Norwegian Prime Minister Erna Solberg on Saturday said she feared for Europe’s borderless Schengen zone and urged countries to shore up their external frontiers in the face of the migrant crisis.

“The challenge for the Nordic region is not an internal one, but the fact that Schengen’s outer borders have broken down,” Solberg said.

“We must now make sure that the outer borders work,” she added as Europe struggles to cope with its worst refugee crisis since World War II.

Solberg makes a number of references to “Schengen’s borders” in her comments, but that’s just the broader term for the “Schengen Region” as established in the Schengen Agreement. It’s the vast portion of Europe which essentially has open, internal borders and operates under a single visa agreement. (Pictured below in blue)

Schengen

The Schengen question is looming larger these days, particularly in countries that aren’t exactly thrilled with the possibility of tens of thousands of new mouths to feed on the dole, possibly including some terrorists tossed into the mix just for additional excitement. Solberg is the head of the Conservative Party in Norway and her government coalition is in partnership with the Progress Party, a group noted for being opposed to expanded immigration of any sort. The Prime Minister’s warning came with a threat, saying that if the countries on the outer edge of the area of agreement couldn’t shore up the barricades and get control of who was coming in, it “it will be the end of Schengen.”

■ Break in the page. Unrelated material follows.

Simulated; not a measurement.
{"formula": "Sr2Ni3AgAs4", "space_group": "P-4m2", "property": "optical response and colour of a metal", "method": {"name": "r²SCAN", "program": "dft", "known_error": "In our tests on 21 metals, its reflectance near 633 nm missed the measured one by 4 percentage points in the median, but by 19 to 28 in copper, TiN and AuAl₂, and in an earlier test by 38 in VN."}, "notes": ["The spectrum is that of independent particles, without local fields or spin–orbit coupling. The free electrons' damping isn't calculated, but taken as 0.1 eV. The transitions between bands are smeared by 0.1 eV, and their lifetimes, which would smooth peaks and dips, are left out.", "A reflectance is a flat surface's at normal incidence, and the colour is that of its mirror reflection in daylight. They and ε are means over polarisations. The film is free-standing and has that mean ε, and the sunlight is AM1.5G. The sphere is far smaller than the wavelength, and a value for a range is a mean over photon energy. The dip is the lowest clear local minimum from 390 to 750 nm, and its place is only rough.", "The lowest plasmon is taken as the first energy at which ε₁ rises through zero with an ε₂ under 2, or under 5 if that zero is sharp. The strongest peak of energy loss can lie far higher. Over 8 eV ε₁ often grazes zero, so the plasmon can be many eV wide, and another zero could have counted. Its energy hasn't been tested against measurement."], "values": {"unscreened_plasma_energy_of_free_electrons_eV": 3.76, "least_unscreened_plasma_energy_over_polarisations_eV": 2.96, "polarisation_of_plasmon_and_onset": "across c", "lowest_plasmon_eV": 15.0, "interband_onset_eV": null, "reflectance_percent": {"450 nm": 26, "550 nm": 35, "633 nm": 55, "650 nm": 58}, "permittivity_at_633_nm": {"ε1": -4.8, "ε2": 6.8}, "dip_in_reflectance": {"wavelength_nm": 480, "reflectance_percent": 22}, "interband_ε2": {"0.5 eV": 58, "0.75 eV": 51, "1 eV": 38, "1.25 eV": 20, "1.5 eV": 14, "2 eV": 6.3, "3 eV": 8.2, "5 eV": 7.3}, "plasmonic_quality_−ε1/ε2_at_633_nm": 0.7, "colour_CIELAB": {"L*": 68, "a*": 17, "b*": 16, "C*": 23}, "sunlight_absorbed_by_an_opaque_piece_percent": 44, "daylight_through_a_10_nm_film_percent": 59, "width_of_hyperbolic_range_eV": 0.0, "absorption_of_a_small_sphere_in_water_um2_per_um3": {"400 to 700 nm": 25, "700 to 1350 nm": 6.9}, "mean_interband_ε2_from_800_to_2500_nm": 35}, "structure": {"cell": {"a": 4.299, "c": 9.888}, "sites": [["Sr", "2g", 0, 0.5, 0.2562], ["Ni", "1a", 0, 0, 0], ["Ni", "2g", 0, 0.5, 0.61], ["Ag", "1b", 0.5, 0.5, 0], ["As", "1c", 0.5, 0.5, 0.5], ["As", "1d", 0, 0, 0.5], ["As", "2g", 0, 0.5, 0.8528]], "relaxed_in": "r²SCAN", "starting_structure": "a calculated one from the Alexandria database"}, "ground_state": {"method": "r²SCAN", "program": "dft", "energy_above_hull_meV_per_atom": 50, "magnetic_order": "none"}, "notes_on_the_results": {"notes": ["The free electrons' plasma energy is 3.76 eV (4.1 across c and 3.0 along c). The plasmon is given for light polarised across c, where the crystal conducts best. That polarisation's ε₁ first rises through zero at 2.33 eV, but with an ε₂ of 4.7 that is too damped to count as a plasmon. With such a loss a zero counts only if its width is under a fifth of its energy, and this one's width is 0.67 eV. The lowest zero that is sharp, or has little loss, is the plasmon at 15.00 eV.", "Up to 8 eV, the mean ε₂ of the transitions between bands has a local peak of 11 at 4.3 eV. For light polarised across c, the ε₂ of the transitions between bands is already over 1 at 0.3 eV, the lowest energy that is looked at, so no onset is given. A clear window, in which it stays under 1 just above the plasmon, is looked for only where the plasmon lies under 5 eV.", "At 633 nm, depending on the polarisation, it reflects 58% across c and 49% along c, a contrast of 9 points.", "Between 0.5 and 5 eV, a small sphere of it in water absorbs with its most prominent peak at 2.19 eV, where its cross-section for each volume is 40 μm² per μm³ and ε is −2.1 + 5.2i for the polarisation that absorbs most. By 5 eV that cross-section has risen further, to 56. The sphere's plasmon needs ε₁ near −3.5 and a small ε₂.", "From 5.42 eV to 6.25 eV, ε₁ is negative for one polarisation and positive for another, and that is the widest of several such stretches. But to count as hyperbolic it has to be larger in size than ε₂ in both, and no such range is 0.05 eV wide. Within that stretch it comes nearest at 5.90 eV, where ε is −1.3 + 7.2i across c and 1.3 + 7.1i along c."]}, "run_times": {"this_property": ["r²SCAN single point with independent-particle optics (10 atoms, 294 k-points, 147-point k-mesh for the optics, 157 bands, k·p interpolation between the k-points): 84 s on 4 vCPUs (AMD EPYC)."]}}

Economic cooperation is one thing, but this crisis is highlighting another weakness in this entire experiment in a blended Europe. Forcing everyone to move onto the same currency has been pretty much a disaster, but the border control question should have been a much bigger red flag. We have far too many people on the Left, both here in the US and in Europe, who are now using the word “nationalism” as if it’s an insult. But the fact remains that nationalist feelings can and do run strong in the ancestral blood and Norway is no exception. Solberg’s threatening to reinstate their own border control if that’s what it takes to hold back the human flood.

All things considered, who could blame her?